Your output should be the entries below, from the first line up to and including the line with "Ca 3.495 10.341 10.52", reproduced exactly and with no other lines.

Records contained in a dataset:
◇ ◇ ◇ ◇
Relaxed structures: Fm-3m CaF2(110) on P21/c Ba2TiO4(10-1)

4 cells of CaF2(110) on 1 of Ba2TiO4(10-1), with [1-10] along [010]; the film is strained by −0.3% and −3.3% in the plane and +1.5% along its normal. The learned potential PET-MAD placed the film on the substrate, for up to three pairs of terminations. DFT then relaxed up to 6 Å on each side of the interface, with the rest of the substrate held and the rest of the film rigid, and the same atoms of each slab alone.

The strained slab of Fm-3m CaF2(110) alone (40 Ca and 80 F atoms), relaxed in r2SCAN+rVV10:
120
Lattice="7.6536 0 0 0 10.497 0 0 0 30.72" pbc="T T F"
F 1.582 1.115 6.606
F 5.409 1.115 6.605
F 1.581 3.82 6.604
F 5.409 3.819 6.604
F 1.582 6.363 6.605
F 5.408 6.364 6.605
F 1.582 9.068 6.604
F 5.409 9.068 6.604
Ca 3.495 5.091 6.759
Ca 7.322 5.091 6.759
Ca 3.495 10.34 6.759
Ca 7.322 10.34 6.759
Ca 1.581 2.468 8.491
Ca 5.408 2.468 8.49
Ca 1.581 7.716 8.49
Ca 5.408 7.716 8.49
F 3.495 1.154 8.578
F 7.322 1.154 8.578
F 3.495 3.781 8.578
F 7.322 3.781 8.578
F 3.495 6.403 8.578
F 7.322 6.403 8.578
F 3.495 9.03 8.577
F 7.322 9.03 8.577
F 1.581 1.165 10.491
F 5.408 1.164 10.491
F 1.581 3.773 10.491
F 5.408 3.773 10.491
Ca 3.495 5.093 10.52
Ca 7.321 5.093 10.52
F 1.581 6.413 10.491
F 5.408 6.413 10.491
F 1.581 9.021 10.49
F 5.408 9.022 10.49
Ca 3.495 10.341 10.52
Ca 7.321 10.341 10.52
F 3.494 1.151 12.439
F 7.321 1.151 12.439
Ca 1.581 2.469 12.439
Ca 5.407 2.469 12.439
F 3.494 3.787 12.439
F 7.321 3.787 12.439
F 3.494 6.399 12.439
F 7.321 6.399 12.439
Ca 1.581 7.718 12.439
Ca 5.407 7.718 12.439
F 3.494 9.036 12.439
F 7.321 9.036 12.439
F 1.58 1.163 14.387
F 5.407 1.163 14.387
F 1.581 3.775 14.387
F 5.408 3.775 14.387
Ca 3.494 5.093 14.387
Ca 7.321 5.093 14.387
F 1.58 6.411 14.387
F 5.407 6.411 14.387
F 1.581 9.023 14.387
F 5.408 9.023 14.387
Ca 3.494 10.342 14.387
Ca 7.321 10.342 14.387
F 3.494 1.151 16.334
F 7.321 1.151 16.334
Ca 1.581 2.469 16.334
Ca 5.407 2.469 16.334
F 3.494 3.787 16.334
F 7.321 3.787 16.334
F 3.494 6.399 16.334
F 7.321 6.399 16.334
Ca 1.581 7.718 16.334
Ca 5.407 7.718 16.334
F 3.494 9.036 16.334
F 7.321 9.036 16.334
F 1.58 1.163 18.282
F 5.407 1.163 18.282
F 1.581 3.775 18.282
F 5.408 3.775 18.282
Ca 3.494 5.093 18.282
Ca 7.321 5.093 18.282
F 1.58 6.411 18.282
F 5.407 6.411 18.282
F 1.581 9.023 18.282
F 5.408 9.023 18.282
Ca 3.494 10.342 18.282
Ca 7.321 10.342 18.282
F 3.495 1.147 20.239
F 7.322 1.147 20.239
Ca 1.581 2.468 20.21
Ca 5.408 2.468 20.21
F 3.495 3.789 20.238
F 7.322 3.789 20.238
F 3.495 6.395 20.239
F 7.322 6.395 20.239
Ca 1.581 7.717 20.21
Ca 5.408 7.717 20.21
F 3.495 9.037 20.238
F 7.322 9.037 20.238
F 1.581 1.157 22.155
F 5.408 1.157 22.155
F 1.582 3.779 22.155
F 5.409 3.779 22.155
Ca 3.495 5.092 22.245
Ca 7.321 5.092 22.245
F 1.581 6.405 22.155
F 5.408 6.405 22.155
F 1.582 9.027 22.155
F 5.409 9.027 22.155
Ca 3.495 10.34 22.245
Ca 7.321 10.34 22.245
Ca 1.583 2.466 23.968
Ca 5.41 2.466 23.968
Ca 1.583 7.715 23.968
Ca 5.41 7.715 23.968
F 3.497 1.196 24.145
F 7.324 1.196 24.145
F 3.497 3.734 24.137
F 7.324 3.734 24.137
F 3.497 6.445 24.145
F 7.324 6.445 24.145
F 3.497 8.983 24.137
F 7.324 8.983 24.137

Relaxed structures: PbO2

A uniaxial stress strained PbO2 along [010]. Positive strain is tensile. The atoms and the rest of the lattice relaxed, so that the only stress is the imposed one.

PbO2 (Pnma), +1% uniaxial strain along [010], relaxed in r2SCAN (VASP):
{"group": "Pnma", "cell": {"a": 8.041, "b": 3.557, "c": 5.644}, "sites": [["O", "4c", 0.1101, 0.75, 0.8971], ["O", "4c", 0.1359, 0.75, 0.3821], ["Pb", "4c", 0.1644, 0.25, 0.152]]}

PbO2 (Pnma), +1% uniaxial strain along [010], relaxed in PBEsol (VASP):
{"group": "Pnma", "cell": {"a": 8.067, "b": 3.543, "c": 5.644}, "sites": [["O", "4c", 0.1105, 0.75, 0.897], ["O", "4c", 0.1342, 0.75, 0.3826], ["Pb", "4c", 0.1648, 0.25, 0.1507]]}

PbO2 (Pnma), +2% uniaxial strain along [010], relaxed in r2SCAN (VASP):
{"group": "Pnma", "cell": {"a": 7.986, "b": 3.592, "c": 5.645}, "sites": [["O", "4c", 0.1098, 0.75, 0.8976], ["O", "4c", 0.1363, 0.75, 0.381], ["Pb", "4c", 0.1649, 0.25, 0.1525]]}

PbO2 (Pnma), +2% uniaxial strain along [010], relaxed in PBEsol (VASP):
{"group": "Pnma", "cell": {"a": 8.013, "b": 3.578, "c": 5.645}, "sites": [["O", "4c", 0.1103, 0.75, 0.8977], ["O", "4c", 0.1346, 0.75, 0.3815], ["Pb", "4c", 0.1653, 0.25, 0.1512]]}

PbO2 (Pnma), +3% uniaxial strain along [010], relaxed in r2SCAN (VASP):
{"group": "Pnma", "cell": {"a": 7.932, "b": 3.627, "c": 5.646}, "sites": [["O", "4c", 0.1096, 0.75, 0.8981], ["O", "4c", 0.1368, 0.75, 0.3798], ["Pb", "4c", 0.1655, 0.25, 0.153]]}

PbO2 (Pnma), +3% uniaxial strain along [010], relaxed in PBEsol (VASP):
{"group": "Pnma", "cell": {"a": 7.962, "b": 3.613, "c": 5.645}, "sites": [["O", "4c", 0.1102, 0.75, 0.8986], ["O", "4c", 0.1351, 0.75, 0.3804], ["Pb", "4c", 0.1658, 0.25, 0.1518]]}

PbO2 (Pnma), +3% uniaxial strain along [010], other dimensions held, relaxed in r2SCAN (VASP):
{"group": "Pnma", "cell": {"a": 8.099, "b": 3.627, "c": 5.643}, "sites": [["O", "4c", 0.1086, 0.75, 0.8949], ["O", "4c", 0.1407, 0.75, 0.3775], ["Pb", "4c", 0.164, 0.25, 0.1493]]}

PbO2 (Pnma), +3% uniaxial strain along [010], other dimensions held, relaxed in PBEsol (VASP):
{"group": "Pnma", "cell": {"a": 8.121, "b": 3.613, "c": 5.644}, "sites": [["O", "4c", 0.1092, 0.75, 0.8951], ["O", "4c", 0.1389, 0.75, 0.3779], ["Pb", "4c", 0.1644, 0.25, 0.148]]}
◇ ◇ ◇ ◇
* _WRITTEN ANSWER_:
Relaxed structures: Fm-3m CaF2(110) on P21/c Ba2TiO4(10-1)

4 cells of CaF2(110) on 1 of Ba2TiO4(10-1), with [1-10] along [010]; the film is strained by −0.3% and −3.3% in the plane and +1.5% along its normal. The learned potential PET-MAD placed the film on the substrate, for up to three pairs of terminations. DFT then relaxed up to 6 Å on each side of the interface, with the rest of the substrate held and the rest of the film rigid, and the same atoms of each slab alone.

The strained slab of Fm-3m CaF2(110) alone (40 Ca and 80 F atoms), relaxed in r2SCAN+rVV10:
120
Lattice="7.6536 0 0 0 10.497 0 0 0 30.72" pbc="T T F"
F 1.582 1.115 6.606
F 5.409 1.115 6.605
F 1.581 3.82 6.604
F 5.409 3.819 6.604
F 1.582 6.363 6.605
F 5.408 6.364 6.605
F 1.582 9.068 6.604
F 5.409 9.068 6.604
Ca 3.495 5.091 6.759
Ca 7.322 5.091 6.759
Ca 3.495 10.34 6.759
Ca 7.322 10.34 6.759
Ca 1.581 2.468 8.491
Ca 5.408 2.468 8.49
Ca 1.581 7.716 8.49
Ca 5.408 7.716 8.49
F 3.495 1.154 8.578
F 7.322 1.154 8.578
F 3.495 3.781 8.578
F 7.322 3.781 8.578
F 3.495 6.403 8.578
F 7.322 6.403 8.578
F 3.495 9.03 8.577
F 7.322 9.03 8.577
F 1.581 1.165 10.491
F 5.408 1.164 10.491
F 1.581 3.773 10.491
F 5.408 3.773 10.491
Ca 3.495 5.093 10.52
Ca 7.321 5.093 10.52
F 1.581 6.413 10.491
F 5.408 6.413 10.491
F 1.581 9.021 10.49
F 5.408 9.022 10.49
Ca 3.495 10.341 10.52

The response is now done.